TO DO: Search the listing below for the line containing "HgSiO₃ & R32". From there through the line containing "YGaN₂ & P4̄m2", transcribe every line exactly, both ends included.

PROVIDED INFORMATION:
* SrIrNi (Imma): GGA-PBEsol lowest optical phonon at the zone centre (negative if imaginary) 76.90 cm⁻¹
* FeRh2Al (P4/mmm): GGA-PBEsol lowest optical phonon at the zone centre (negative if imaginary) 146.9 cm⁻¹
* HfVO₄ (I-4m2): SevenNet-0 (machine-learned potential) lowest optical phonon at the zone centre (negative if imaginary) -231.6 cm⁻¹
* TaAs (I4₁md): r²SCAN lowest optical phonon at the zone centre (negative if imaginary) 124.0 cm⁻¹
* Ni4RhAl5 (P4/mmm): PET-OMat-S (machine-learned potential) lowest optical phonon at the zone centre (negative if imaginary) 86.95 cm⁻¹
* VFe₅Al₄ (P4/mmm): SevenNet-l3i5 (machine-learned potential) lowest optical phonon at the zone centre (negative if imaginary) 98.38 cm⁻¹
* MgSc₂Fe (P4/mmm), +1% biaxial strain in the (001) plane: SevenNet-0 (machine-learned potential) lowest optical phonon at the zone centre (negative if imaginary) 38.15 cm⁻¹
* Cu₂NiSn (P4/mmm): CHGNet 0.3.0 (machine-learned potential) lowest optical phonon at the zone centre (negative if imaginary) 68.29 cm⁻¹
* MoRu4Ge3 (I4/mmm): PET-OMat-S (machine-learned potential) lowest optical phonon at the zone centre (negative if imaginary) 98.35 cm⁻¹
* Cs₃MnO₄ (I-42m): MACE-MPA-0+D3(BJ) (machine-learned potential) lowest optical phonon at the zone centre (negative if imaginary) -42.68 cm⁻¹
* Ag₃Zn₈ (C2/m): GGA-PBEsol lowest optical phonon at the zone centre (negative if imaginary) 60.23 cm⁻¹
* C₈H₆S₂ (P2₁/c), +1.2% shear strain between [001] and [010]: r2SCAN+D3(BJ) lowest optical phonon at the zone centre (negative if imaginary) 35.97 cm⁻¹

* * *

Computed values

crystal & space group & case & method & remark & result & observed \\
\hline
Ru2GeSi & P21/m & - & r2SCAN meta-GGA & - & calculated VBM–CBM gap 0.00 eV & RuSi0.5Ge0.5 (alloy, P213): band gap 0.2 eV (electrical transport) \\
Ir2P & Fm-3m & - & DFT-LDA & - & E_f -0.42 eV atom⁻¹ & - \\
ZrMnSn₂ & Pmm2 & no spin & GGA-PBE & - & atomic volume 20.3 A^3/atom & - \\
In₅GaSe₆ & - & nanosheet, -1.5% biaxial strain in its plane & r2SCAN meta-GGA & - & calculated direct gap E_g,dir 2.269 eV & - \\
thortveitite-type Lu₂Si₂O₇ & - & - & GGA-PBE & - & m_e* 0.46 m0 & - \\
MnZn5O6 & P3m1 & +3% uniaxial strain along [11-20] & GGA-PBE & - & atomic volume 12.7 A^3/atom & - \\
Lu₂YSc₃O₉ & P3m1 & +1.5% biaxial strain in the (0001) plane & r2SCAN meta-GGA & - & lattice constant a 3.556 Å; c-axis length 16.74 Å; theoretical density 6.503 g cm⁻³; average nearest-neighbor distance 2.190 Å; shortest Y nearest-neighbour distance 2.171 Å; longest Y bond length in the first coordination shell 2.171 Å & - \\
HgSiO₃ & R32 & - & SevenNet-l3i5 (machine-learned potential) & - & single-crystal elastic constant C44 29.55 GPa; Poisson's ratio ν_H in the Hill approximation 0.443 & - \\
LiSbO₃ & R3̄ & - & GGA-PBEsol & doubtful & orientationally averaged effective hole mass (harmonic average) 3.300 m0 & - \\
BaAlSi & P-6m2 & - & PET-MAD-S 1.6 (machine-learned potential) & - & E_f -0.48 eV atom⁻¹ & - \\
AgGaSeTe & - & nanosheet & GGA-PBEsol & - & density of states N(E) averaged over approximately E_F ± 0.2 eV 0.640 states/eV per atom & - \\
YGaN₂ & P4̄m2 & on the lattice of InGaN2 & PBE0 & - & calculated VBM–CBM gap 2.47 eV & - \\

OUTPUT FOR THIS EXERCISE:
HgSiO₃ & R32 & - & SevenNet-l3i5 (machine-learned potential) & - & single-crystal elastic constant C44 29.55 GPa; Poisson's ratio ν_H in the Hill approximation 0.443 & - \\
LiSbO₃ & R3̄ & - & GGA-PBEsol & doubtful & orientationally averaged effective hole mass (harmonic average) 3.300 m0 & - \\
BaAlSi & P-6m2 & - & PET-MAD-S 1.6 (machine-learned potential) & - & E_f -0.48 eV atom⁻¹ & - \\
AgGaSeTe & - & nanosheet & GGA-PBEsol & - & density of states N(E) averaged over approximately E_F ± 0.2 eV 0.640 states/eV per atom & - \\
YGaN₂ & P4̄m2 & on the lattice of InGaN2 & PBE0 & - & calculated VBM–CBM gap 2.47 eV & - \\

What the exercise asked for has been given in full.